▶ What to do
Find the line holding "- Li2Cu2MgZnCr2O8 (P2/m): r2SCAN+U" in the entries below. Give it again exactly, along with every line after it up to and including the line holding "- Ga₂TiV₅ (P4̄m2): GGA-PBEsol".

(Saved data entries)
========

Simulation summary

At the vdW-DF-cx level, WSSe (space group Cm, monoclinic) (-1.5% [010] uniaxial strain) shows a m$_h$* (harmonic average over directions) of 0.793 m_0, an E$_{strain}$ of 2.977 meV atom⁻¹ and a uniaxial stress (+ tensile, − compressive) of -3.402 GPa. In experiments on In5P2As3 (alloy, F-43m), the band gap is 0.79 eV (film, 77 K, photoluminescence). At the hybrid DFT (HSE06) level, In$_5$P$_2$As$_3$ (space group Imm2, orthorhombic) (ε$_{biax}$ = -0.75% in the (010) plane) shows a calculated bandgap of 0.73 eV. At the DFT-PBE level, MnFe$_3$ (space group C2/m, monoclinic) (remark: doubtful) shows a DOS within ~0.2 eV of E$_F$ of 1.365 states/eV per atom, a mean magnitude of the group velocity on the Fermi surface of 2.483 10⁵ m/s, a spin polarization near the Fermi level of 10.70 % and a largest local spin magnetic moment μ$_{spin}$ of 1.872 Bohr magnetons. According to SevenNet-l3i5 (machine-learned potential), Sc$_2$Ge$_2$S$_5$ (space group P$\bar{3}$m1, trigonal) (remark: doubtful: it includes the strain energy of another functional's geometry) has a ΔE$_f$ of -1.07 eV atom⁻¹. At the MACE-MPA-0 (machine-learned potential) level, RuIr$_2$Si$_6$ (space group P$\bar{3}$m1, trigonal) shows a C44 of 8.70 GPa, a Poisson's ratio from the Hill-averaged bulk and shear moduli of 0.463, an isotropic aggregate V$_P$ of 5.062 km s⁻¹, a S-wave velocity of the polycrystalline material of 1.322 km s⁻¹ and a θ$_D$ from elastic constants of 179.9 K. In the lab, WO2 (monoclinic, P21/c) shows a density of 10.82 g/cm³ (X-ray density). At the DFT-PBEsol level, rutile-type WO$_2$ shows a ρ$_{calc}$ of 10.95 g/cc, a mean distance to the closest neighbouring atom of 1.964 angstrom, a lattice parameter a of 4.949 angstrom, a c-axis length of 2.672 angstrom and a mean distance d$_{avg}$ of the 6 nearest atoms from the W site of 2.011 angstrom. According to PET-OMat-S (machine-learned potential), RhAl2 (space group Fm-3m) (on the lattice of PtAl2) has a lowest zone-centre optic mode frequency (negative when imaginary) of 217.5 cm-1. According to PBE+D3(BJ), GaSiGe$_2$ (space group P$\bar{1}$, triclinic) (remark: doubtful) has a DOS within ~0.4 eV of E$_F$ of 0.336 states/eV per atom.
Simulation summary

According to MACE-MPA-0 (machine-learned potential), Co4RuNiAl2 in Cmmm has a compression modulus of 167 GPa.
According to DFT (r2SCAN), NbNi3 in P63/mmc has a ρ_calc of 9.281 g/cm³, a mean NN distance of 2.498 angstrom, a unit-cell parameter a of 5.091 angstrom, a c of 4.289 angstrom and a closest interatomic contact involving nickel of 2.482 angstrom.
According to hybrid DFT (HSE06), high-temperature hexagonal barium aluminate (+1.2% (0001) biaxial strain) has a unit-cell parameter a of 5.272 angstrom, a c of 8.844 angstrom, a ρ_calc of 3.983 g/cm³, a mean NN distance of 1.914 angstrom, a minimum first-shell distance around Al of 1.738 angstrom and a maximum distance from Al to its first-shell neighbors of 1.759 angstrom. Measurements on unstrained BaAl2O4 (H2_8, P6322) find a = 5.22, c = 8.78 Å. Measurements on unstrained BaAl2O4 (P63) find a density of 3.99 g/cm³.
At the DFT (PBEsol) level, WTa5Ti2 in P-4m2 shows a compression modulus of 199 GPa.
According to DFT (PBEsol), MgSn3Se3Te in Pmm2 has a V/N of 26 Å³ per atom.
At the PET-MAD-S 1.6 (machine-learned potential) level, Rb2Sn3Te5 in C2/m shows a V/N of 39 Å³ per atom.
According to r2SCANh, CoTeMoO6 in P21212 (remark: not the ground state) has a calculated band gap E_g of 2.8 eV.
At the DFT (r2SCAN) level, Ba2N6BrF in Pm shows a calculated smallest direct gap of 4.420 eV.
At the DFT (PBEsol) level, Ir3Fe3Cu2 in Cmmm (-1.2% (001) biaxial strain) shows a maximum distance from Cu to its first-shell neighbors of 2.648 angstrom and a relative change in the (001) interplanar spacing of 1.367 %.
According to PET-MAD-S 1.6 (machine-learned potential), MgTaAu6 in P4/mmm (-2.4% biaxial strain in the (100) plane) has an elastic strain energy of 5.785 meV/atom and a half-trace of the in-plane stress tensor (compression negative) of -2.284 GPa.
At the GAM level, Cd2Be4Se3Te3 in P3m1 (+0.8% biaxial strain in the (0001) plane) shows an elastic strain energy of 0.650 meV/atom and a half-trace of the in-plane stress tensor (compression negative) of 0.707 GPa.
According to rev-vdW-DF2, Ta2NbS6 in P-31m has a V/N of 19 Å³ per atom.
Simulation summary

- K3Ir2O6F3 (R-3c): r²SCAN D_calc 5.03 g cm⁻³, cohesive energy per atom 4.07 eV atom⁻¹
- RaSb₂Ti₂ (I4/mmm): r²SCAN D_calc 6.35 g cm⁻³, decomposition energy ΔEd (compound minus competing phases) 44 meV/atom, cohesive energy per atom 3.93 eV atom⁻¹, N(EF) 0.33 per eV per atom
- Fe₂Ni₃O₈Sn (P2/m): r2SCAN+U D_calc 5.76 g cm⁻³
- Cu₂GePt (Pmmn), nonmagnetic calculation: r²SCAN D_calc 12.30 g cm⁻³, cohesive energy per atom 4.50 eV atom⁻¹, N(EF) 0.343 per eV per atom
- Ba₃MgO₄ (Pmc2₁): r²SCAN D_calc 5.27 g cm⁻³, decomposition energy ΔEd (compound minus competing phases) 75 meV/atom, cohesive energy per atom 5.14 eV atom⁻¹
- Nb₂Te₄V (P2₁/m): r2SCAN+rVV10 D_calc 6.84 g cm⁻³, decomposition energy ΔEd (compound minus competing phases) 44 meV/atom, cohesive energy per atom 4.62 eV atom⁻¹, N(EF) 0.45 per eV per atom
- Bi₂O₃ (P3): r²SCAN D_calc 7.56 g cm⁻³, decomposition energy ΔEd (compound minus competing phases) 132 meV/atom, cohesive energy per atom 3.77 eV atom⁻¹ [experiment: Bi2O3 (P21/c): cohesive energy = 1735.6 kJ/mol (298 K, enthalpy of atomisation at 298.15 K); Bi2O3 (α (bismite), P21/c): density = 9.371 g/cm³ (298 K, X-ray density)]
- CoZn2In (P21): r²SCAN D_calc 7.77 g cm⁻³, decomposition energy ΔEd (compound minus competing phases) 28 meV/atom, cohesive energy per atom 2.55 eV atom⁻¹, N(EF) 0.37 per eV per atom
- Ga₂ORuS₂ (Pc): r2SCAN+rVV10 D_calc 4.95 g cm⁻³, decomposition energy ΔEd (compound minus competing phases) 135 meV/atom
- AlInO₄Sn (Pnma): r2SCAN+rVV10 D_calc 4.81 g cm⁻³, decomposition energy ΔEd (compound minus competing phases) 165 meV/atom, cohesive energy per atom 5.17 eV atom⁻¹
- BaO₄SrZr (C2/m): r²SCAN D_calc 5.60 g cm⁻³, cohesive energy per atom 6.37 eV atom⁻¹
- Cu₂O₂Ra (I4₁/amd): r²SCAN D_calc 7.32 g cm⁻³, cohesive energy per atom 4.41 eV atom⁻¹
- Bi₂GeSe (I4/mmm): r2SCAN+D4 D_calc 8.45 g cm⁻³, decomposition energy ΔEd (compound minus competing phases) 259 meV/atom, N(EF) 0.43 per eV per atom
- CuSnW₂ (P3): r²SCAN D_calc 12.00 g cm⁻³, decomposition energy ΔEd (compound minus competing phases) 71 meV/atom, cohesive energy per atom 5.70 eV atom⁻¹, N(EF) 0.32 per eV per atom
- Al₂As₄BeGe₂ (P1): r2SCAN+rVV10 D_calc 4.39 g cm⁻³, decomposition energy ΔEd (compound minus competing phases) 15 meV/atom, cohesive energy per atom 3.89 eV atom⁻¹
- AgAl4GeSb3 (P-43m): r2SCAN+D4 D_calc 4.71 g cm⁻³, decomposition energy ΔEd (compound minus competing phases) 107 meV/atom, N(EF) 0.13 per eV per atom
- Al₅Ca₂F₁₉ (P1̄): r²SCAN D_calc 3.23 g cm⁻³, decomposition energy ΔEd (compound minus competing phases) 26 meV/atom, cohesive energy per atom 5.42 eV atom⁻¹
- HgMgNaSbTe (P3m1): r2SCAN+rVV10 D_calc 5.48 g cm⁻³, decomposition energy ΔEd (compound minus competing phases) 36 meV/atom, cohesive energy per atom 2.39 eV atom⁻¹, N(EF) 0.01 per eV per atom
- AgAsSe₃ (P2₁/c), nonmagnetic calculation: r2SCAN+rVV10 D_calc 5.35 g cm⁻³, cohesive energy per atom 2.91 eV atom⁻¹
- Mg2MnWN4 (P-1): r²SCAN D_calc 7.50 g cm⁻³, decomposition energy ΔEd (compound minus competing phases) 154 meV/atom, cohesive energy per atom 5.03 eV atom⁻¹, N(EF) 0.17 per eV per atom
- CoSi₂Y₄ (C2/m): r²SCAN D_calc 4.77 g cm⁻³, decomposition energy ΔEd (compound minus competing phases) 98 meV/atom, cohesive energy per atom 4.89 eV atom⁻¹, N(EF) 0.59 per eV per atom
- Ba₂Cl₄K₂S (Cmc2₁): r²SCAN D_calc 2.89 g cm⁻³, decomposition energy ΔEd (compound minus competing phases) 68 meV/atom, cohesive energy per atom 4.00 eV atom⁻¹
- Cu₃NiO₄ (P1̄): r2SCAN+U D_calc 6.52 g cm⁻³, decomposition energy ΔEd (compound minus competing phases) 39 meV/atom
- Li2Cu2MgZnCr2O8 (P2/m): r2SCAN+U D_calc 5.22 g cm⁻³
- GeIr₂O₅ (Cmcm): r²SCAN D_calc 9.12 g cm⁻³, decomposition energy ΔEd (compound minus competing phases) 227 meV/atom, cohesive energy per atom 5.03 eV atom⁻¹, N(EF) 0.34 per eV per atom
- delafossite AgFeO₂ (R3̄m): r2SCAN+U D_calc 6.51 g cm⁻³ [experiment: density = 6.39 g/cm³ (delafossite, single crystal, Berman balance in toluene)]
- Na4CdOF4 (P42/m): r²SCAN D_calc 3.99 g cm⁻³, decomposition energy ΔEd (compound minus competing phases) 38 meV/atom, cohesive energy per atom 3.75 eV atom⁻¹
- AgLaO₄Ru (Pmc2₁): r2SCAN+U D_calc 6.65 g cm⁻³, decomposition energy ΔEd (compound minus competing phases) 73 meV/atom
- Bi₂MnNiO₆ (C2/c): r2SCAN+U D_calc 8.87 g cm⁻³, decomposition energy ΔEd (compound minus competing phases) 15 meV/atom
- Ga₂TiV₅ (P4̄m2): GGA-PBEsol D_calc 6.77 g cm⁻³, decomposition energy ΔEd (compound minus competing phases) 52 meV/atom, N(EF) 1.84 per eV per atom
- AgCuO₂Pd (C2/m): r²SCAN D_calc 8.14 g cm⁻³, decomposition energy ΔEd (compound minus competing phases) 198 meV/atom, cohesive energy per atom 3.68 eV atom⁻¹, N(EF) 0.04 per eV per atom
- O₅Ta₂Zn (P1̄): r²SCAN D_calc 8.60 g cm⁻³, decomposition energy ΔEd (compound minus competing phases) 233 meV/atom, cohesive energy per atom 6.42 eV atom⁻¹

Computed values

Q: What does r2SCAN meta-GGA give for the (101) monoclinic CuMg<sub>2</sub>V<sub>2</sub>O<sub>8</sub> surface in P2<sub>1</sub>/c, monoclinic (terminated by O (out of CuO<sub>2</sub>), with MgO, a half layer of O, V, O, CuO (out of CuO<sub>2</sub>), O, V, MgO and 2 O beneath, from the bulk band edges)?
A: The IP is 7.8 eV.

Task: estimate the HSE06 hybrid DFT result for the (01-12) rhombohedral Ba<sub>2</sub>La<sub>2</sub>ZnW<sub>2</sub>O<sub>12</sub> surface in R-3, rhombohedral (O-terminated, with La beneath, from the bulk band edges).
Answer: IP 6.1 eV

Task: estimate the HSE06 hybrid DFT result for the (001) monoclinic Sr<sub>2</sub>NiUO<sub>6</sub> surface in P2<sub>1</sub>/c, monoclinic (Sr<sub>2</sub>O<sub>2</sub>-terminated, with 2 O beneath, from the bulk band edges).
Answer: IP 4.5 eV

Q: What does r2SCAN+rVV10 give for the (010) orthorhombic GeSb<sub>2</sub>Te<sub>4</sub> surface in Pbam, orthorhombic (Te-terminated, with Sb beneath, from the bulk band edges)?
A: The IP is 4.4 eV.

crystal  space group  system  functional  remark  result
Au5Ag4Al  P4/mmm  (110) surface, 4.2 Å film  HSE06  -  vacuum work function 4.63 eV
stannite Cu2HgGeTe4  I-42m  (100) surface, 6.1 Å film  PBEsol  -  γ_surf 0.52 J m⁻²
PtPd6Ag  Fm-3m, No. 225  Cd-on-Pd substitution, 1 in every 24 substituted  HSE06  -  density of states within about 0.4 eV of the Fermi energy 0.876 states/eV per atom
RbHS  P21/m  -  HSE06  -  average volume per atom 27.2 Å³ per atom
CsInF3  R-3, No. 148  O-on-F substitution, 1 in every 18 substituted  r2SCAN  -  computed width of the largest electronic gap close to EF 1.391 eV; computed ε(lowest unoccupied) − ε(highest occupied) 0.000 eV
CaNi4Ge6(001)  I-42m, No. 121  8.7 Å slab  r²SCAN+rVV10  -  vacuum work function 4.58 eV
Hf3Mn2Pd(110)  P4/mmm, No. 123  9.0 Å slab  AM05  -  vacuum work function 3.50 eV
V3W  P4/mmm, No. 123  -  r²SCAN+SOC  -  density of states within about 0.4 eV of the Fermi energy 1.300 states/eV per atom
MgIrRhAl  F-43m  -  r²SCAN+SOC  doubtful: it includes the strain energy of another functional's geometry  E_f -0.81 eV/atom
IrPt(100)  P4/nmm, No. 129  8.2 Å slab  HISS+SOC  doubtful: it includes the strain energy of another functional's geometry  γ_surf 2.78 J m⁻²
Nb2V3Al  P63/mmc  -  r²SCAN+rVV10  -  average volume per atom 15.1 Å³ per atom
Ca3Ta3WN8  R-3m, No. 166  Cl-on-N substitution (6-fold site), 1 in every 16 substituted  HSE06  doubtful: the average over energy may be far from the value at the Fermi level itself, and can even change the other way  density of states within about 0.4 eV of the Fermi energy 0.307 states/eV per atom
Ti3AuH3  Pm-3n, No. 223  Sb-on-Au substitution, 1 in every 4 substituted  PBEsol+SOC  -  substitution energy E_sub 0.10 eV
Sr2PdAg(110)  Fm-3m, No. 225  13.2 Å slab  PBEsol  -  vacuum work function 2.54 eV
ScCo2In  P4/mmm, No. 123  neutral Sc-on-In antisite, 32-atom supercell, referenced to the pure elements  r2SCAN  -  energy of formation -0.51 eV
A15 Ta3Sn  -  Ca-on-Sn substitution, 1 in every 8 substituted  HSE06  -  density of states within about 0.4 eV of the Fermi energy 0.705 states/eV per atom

========

▶ Exercise response
- Li2Cu2MgZnCr2O8 (P2/m): r2SCAN+U D_calc 5.22 g cm⁻³
- GeIr₂O₅ (Cmcm): r²SCAN D_calc 9.12 g cm⁻³, decomposition energy ΔEd (compound minus competing phases) 227 meV/atom, cohesive energy per atom 5.03 eV atom⁻¹, N(EF) 0.34 per eV per atom
- delafossite AgFeO₂ (R3̄m): r2SCAN+U D_calc 6.51 g cm⁻³ [experiment: density = 6.39 g/cm³ (delafossite, single crystal, Berman balance in toluene)]
- Na4CdOF4 (P42/m): r²SCAN D_calc 3.99 g cm⁻³, decomposition energy ΔEd (compound minus competing phases) 38 meV/atom, cohesive energy per atom 3.75 eV atom⁻¹
- AgLaO₄Ru (Pmc2₁): r2SCAN+U D_calc 6.65 g cm⁻³, decomposition energy ΔEd (compound minus competing phases) 73 meV/atom
- Bi₂MnNiO₆ (C2/c): r2SCAN+U D_calc 8.87 g cm⁻³, decomposition energy ΔEd (compound minus competing phases) 15 meV/atom
- Ga₂TiV₅ (P4̄m2): GGA-PBEsol D_calc 6.77 g cm⁻³, decomposition energy ΔEd (compound minus competing phases) 52 meV/atom, N(EF) 1.84 per eV per atom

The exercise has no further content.